Every once in a while a book comes along and says things that you have been thinking for ages. This happened to me when I read Mick Hume’s latest book “Revolting! How The Establishment Are Undermining Democracy And What They’re Afraid Of.”
Hume is not the usual blazered buffoon in a purple tie banging on about Brussels or a pub bore ranting about how “political correctness” is stopping him using racial slurs (rather than common human decency). He was editor of Living Marxism, newspaper of the now-defunct Revolutionary Communist Party. He was also editor of Spiked Online until 2007. His previous book, “Trigger Warnings”, was about the erosion of free speech in the UK. Not your average “far right” xenophobe.
Hume’s key idea is that the reaction to the Brexit vote in June 2016 referendum and the election of Donald Trump to the US Presidency is far more important than those events themselves. As a “libertarian Marxist,” Hume is opposed to the European Union but also opposed to Donald Trump. His point is that both were democratic outcomes and the reaction of some of the illiberal “elite” has demonstrated their contempt for democracy and, far more disturbing, their utter disdain for some of their fellow citizens.
A number of commentators have based their criticism of both the Brexit vote and the election of Trump on the perceived stupidity of many voters. If only, some wail, these disgusting plebs were as clever as me, then we would still be in the EU and Hillary Clinton would have her feet firmly under the desk in the Oval Office. Hume writes about how the misanthropic attitudes of some of the illiberal “elite” has even led them into suggesting that some people are not qualified for the vote. Note how anyone who has written about the stupidity of voters automatically excludes themselves from any disqualification from voting, and they exclude anyone who agrees with them. Basically, some people’s idea of democracy appears to be “everyone is entitled to a vote so long as they agree with me because I’m so much cleverer than the average lumpen prole.”
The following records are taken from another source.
First-principles data

Task: estimate the r2SCAN meta-GGA result for BaBi7Ti6O24 (P1).
Answer: shear elastic modulus 53.5 GPa, Young's modulus 133 GPa, lateral contraction ratio ν 0.24, volumetric mass density 7.57 g/cm3, bulk modulus under hydrostatic loading 83.6 GPa and universal anisotropy index A^U 0.59

Task: estimate the HSE06 hybrid DFT result for Hf1 O12 Sr4 Zr3 (P-1).
Answer: theoretical energy gap 5.40 eV

Q: What does r2SCAN meta-GGA give for Sc2Au3Zn (P-3m1)?
A: The ε″ (interband, 3 eV) is 8.3 and the ε″ (interband, 5 eV) is 8.1.

Q: What does r2SCAN meta-GGA give for Ca1 In1 Mg1 (P63/mmc)?
A: The ε″ (interband, 0.5 eV) is 27, the ε″ (interband, 0.75 eV) is 17, the ε″ (interband, 1 eV) is 22, the ε″ (interband, 1.25 eV) is 28, the ε″ (interband, 1.5 eV) is 22 and the ε″ (interband, 2 eV) is 15.

Q: What does r²SCAN shifted to the HSE06 gap give for Hf3 N2 O3 (Cmc21)?
A: The n (E ∥ a, λ = 589 nm) is 2.18, the refractive index at 589 nm for light polarized along b is 2.32 and the nc(589 nm) is 2.26.

Q: What does r²SCAN+U give for Cl6 Na2 Np1 Rb1 (R3)?
A: The volume is 29.9 A^3/atom.

Q: What does r2SCAN meta-GGA give for LiPuBe2H8 (P-3)?
A: The on-site magnetic moment m_Pu is 4.31 μ_B.

Q: What does r²SCAN+rVV10 give for F3 Nb1 O1 (Aem2)?
A: The bulk modulus B0 is 54 GPa.

Q: What does r2SCAN meta-GGA give for MnAu6Ga (C2/m)?
A: The magnitude of the spin contribution to the manganese magnetic moment in the presence of SOC is 4.32 μ_B and the total spin magnetization with SOC is 4.49 μB per formula unit.

Q: What does r2SCAN meta-GGA give for Am1 Ba1 Cu3 O7 Sr1 (Pmm2)?
A: The magnitude of the spin contribution to the americium magnetic moment in the presence of SOC is 4.90 μ_B.

Q: What does r²SCAN+rVV10 give for Sr2Ag2USe5 (C2/m)?
A: The mean Bader atomic volume of silver is 21.4 Å^3, the mean Bader atomic volume of strontium is 19.6 Å^3, the mean Bader atomic volume of uranium is 20.7 Å^3 and the mean Bader atomic volume of selenium is 31.9 Å^3.

Q: What does r2SCAN meta-GGA give for C1 In1 Nb1 Ti1 (P-6m2)?
A: The mean Bader charge on titanium atoms is 1.49 e, the mean Bader charge on niobium atoms is 1.16 e, the mean Bader charge on indium atoms is -0.67 e and the mean Bader charge on carbon atoms is -1.99 e.

Q: What does r²SCAN+U give for H1 O5 V2 (C2/m)?
A: The formation enthalpy is -2.11 eV/atom.

Q: What does r2SCAN meta-GGA give for Al1 Fe6 Zn2 (C2/m)?
A: The principal EFG component Vzz at the Zn site is -1.86 ×10²¹ V/m², the asymmetry parameter of the electric field gradient at Zn is 0.50, the Zn quadrupolar coupling constant CQ (absolute value) is 5.48 MHz, the max. NQR freq. (Zn) is 1.57 MHz, the principal EFG component Vzz at the Al site is -1.53 ×10²¹ V/m² and the asymmetry parameter of the electric field gradient at Al is 0.03.

Task: estimate the HSE06 hybrid DFT result for Cs2 F6 K1 Rh1 (Fm-3m).
Answer: theoretical energy gap 4.64 eV

Task: estimate the r2SCAN meta-GGA result for CdP2 (Pna21).
Answer: elastic tensor component C44 41.0 GPa, elastic tensor component C55 31.1 GPa and elastic tensor component C66 30.9 GPa

Q: What does r²SCAN+rVV10 give for Al2 Se4 Te1 (I4/m)?
A: The ab-plane hole mass is 1.1 m_e and the hole effective mass along the c axis is 0.82 m_e.

Q: What does r²SCAN+rVV10 give for Ag3 Sb1 Te3 (R-3)?
A: The electron effective mass is 0.22 m_e.

Task: estimate the r2SCAN meta-GGA result for Cu8 Mg1 (I4/mmm).
Answer: Cu 3d orbital occupancy per atom 9.8 and occupied Cu 3d band centre relative to EF -3.10 eV

Task: estimate the r²SCAN+rVV10 result for Nb1 Te5 (Cmcm).
Answer: magnetic moment 0.00 μB/atom

Q: What does r²SCAN+rVV10 give for FrReBr6 (C2/c)?
A: The DOS at the Fermi level is 0.55 per eV per atom.

Task: estimate the r2SCAN meta-GGA result for Ga2 Ir1 La5 (Pbam).
Answer: electronic density of states N(EF) with SO coupling 0.86 per eV per atom

Task: estimate the r²SCAN+U result for Rb2CrCl5·H2O (Pnma).
Answer: elastic tensor component C44 11.5 GPa, elastic tensor component C55 8.7 GPa and elastic tensor component C66 11.1 GPa

Q: What does r²SCAN+rVV10 give for NaTlRuCl6 (C2)?
A: The E above hull is 60 meV per atom, the cohesive energy Ec is 3.18 eV/atom, the volumetric mass density is 3.75 g/cm3 and the E_form (SOC) is -1.159 eV/atom.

Throughout history, there have been numerous attempts to deny basic rights on the basis of property, sex, race or religion. Kings, priests and plutocrats have claimed the right to more of a say over how a country is run and denied that right to the fellow human beings. And throughout history, it has been real left-wingers who have challenged these pretensions. The modern faux-left always claims to be in favour of human rights. And the whole point is that they CANNOT be taken away. The United Nations Universal Declaration of Human Rights declares in Article 21 that …
“(1) Everyone has the right to take part in the government of his country, directly or through freely chosen representatives.
(2) Everyone has the right of equal access to public service in his country.
(3) The will of the people shall be the basis of the authority of government; this will shall be expressed in periodic and genuine elections which shall be by universal and equal suffrage and shall be held by secret vote or by equivalent free voting procedures.”
No-one has the right to stop people who disagree with them voting. Human rights are human rights. And, as with freedom of speech, who decides? If we are going to take away votes from people on the grounds of stupidity then any adult who still has an imaginary friend should be disenfranchised yesterday.
The second main point Hume makes is the rise of technocracy. A lot of serious political issues are being decided by “experts” rather than people elected by and responsible to ordinary voters. Because these issues are so complicated we should allow our betters to make these decisions for us. Unfortunately, a lot of these “experts” are pretty poor at their jobs. Let’s take two of the faux-left’s favourite organisations, the BBC and the NHS. The former is a nest of paedophile enablers who are funded by a poll tax whilst not one country has copied the model of health care provided by the permanently crisis-ridden NHS.
But by far the most inexpert technocrats are those who work for the spectacularly undemocratic European Union. Since its inception in 1993, the EU has faced three major problems – the Yugoslavian civil war, the banking collapse of 2008 (ongoing) and the refugee crisis (ongoing) – and it has failed all three times. Badly. If this is expertise then give me amateurism any time.
Brexit and the election of Donald Trump do not mean we need less democracy. They are a sign that we need more. And more free speech too. Vital political issues need to be debated and debated fiercely. No-one has the right to deny democracy and free speech. If you want to take away some people’s human rights because you disapprove of how they use them, how can you oppose other people who take away the human rights of people of whom you approve?